How to complete this task: Every line in the data below that has the word "from" should be returned.
(Exercise materials begins)
Experiment gives Mg0.4Mn0.6Fe2O4 a unit cell of a = 8.45 Å.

AgMg3
Band gap: 0 eV

AgGaS2
Band gap: 2.7 eV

{"formula": "Fe0.5Ni0.5Sb3 (Im-3, skutterudite, 298 K)", "source": "experimental", "density [g/cm³]": 7.47}
{"formula": "UO3 (Fddd, γ)", "source": "experimental", "density [g/cm³]": 7.8}
{"formula": "AgI (α (iodyrite), hexagonal, 303 K)", "source": "experimental", "density [g/cm³]": 5.683}
{"formula": "AgMg (beta', 150 K)", "source": "experimental", "density [g/cm³]": 6.089}
{"formula": "Fe2O3 (hematite, average for natural mineral samples)", "source": "experimental", "density [g/cm³]": 5.18}
{"formula": "TaB (orthorhombic, theoretical density)", "source": "experimental", "density [g/cm³]": 14.19}
{"formula": "NO (solid, 78 K)", "source": "experimental", "density [g/cm³]": 1.556}
{"formula": "Li13Sn5 (P-3m1)", "source": "experimental", "density [g/cm³]": 3.46}
{"formula": "BaTiO3 (powder, annealed commercial powder)", "source": "experimental", "density [g/cm³]": 6.017}
{"formula": "K2Ca(VO3)4(H2O)7 (orthorhombic)", "source": "experimental", "density [g/cm³]": 2.69}
{"formula": "NaI (291 K)", "source": "experimental", "density [g/cm³]": 3.65}
{"formula": "MnFe2O4 (jacobsite)", "source": "experimental", "density [g/cm³]": 4.7}
{"formula": "Ba3GeS5 (orthorhombic, calculated from lattice parameters)", "source": "experimental", "density [g/cm³]": 4.329}
{"formula": "NaAlSi3O8 (low albite, cell volume extrapolated to pure albite)", "source": "experimental", "density [g/cm³]": 2.624}
{"formula": "Ga2(SeO4)3 (R-3, powder, rhombohedral)", "source": "experimental", "density [g/cm³]": 4.1}
{"formula": "InAsO4(H2O)2 (Pbca, yanomamite)", "source": "experimental", "density [g/cm³]": 3.876}
{"formula": "Na2Ge2S5 (orthorhombic)", "source": "experimental", "density [g/cm³]": 2.69}
{"formula": "Tm (P63/mmc, hcp, 298 K)", "source": "experimental", "density [g/cm³]": 9.32}
{"formula": "PbO (red, tetragonal, 293 K)", "source": "experimental", "density [g/cm³]": 9.28}
{"formula": "NaClO4(H2O) (rhombohedral)", "source": "experimental", "density [g/cm³]": 2.02}
{"formula": "Cu8GeSe6 (α, hexagonal)", "source": "experimental", "density [g/cm³]": 6.6}
{"formula": "KAlSiO4 (kaliophyllite, specific gravity)", "source": "experimental", "density [g/cm³]": 2.61}
{"formula": "Ca4Fe2(PO4)4(OH)2(H2O)3 (xanthoxenite)", "source": "experimental", "density [g/cm³]": 2.97}
{"formula": "UO2 (fcc, theoretical density from unit cell, 298 K)", "source": "experimental", "density [g/cm³]": 10.97}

| Material | Band gap (eV) |
|---|---|
| lanthanum(III) chloride | 7.0 |
| Cs2FeAgCl6 | 1.55 |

formula, source, volume thermal expansion coefficient [10⁻⁶/K]
MgSiO3 (pyroxene (enstatite)), experimental, 29
CsCl, experimental, 136
Sn, experimental, 64
"Mn3Al2(SiO4)3 (garnet, 673 K)", experimental, 28
"Be3Al2(SiO3)6 (P6/mcc, beryl, 298 K)", experimental, 1.2
Ni (fcc), experimental, 38
"Y2W3O12 (orthorhombic, 473 to 1073 K)", experimental, -22
SeO2 (78 to 195 K), experimental, 90
"RhSb2 (monoclinic, 300 K)", experimental, 37
Pt0.9Ir0.1 (293 K), experimental, 26
"NH4Cl (solid, mean over range, 195 to 292 K)", experimental, 280
"NaI (mean over range, 89 to 194 K)", experimental, 123
"Pb0.6Bi0.4Ti0.75Zn0.15Fe0.1O3 (tetragonal perovskite, 298 to 773 K)", experimental, -3.1
Mg2SiO4, experimental, 25
K3PO4 (80 to 195 K), experimental, 80
"CuCl (F-43m, zincblende)", experimental, 46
(Exercise materials ends)
Response to the exercise:
{"formula": "Ba3GeS5 (orthorhombic, calculated from lattice parameters)", "source": "experimental", "density [g/cm³]": 4.329}
{"formula": "UO2 (fcc, theoretical density from unit cell, 298 K)", "source": "experimental", "density [g/cm³]": 10.97}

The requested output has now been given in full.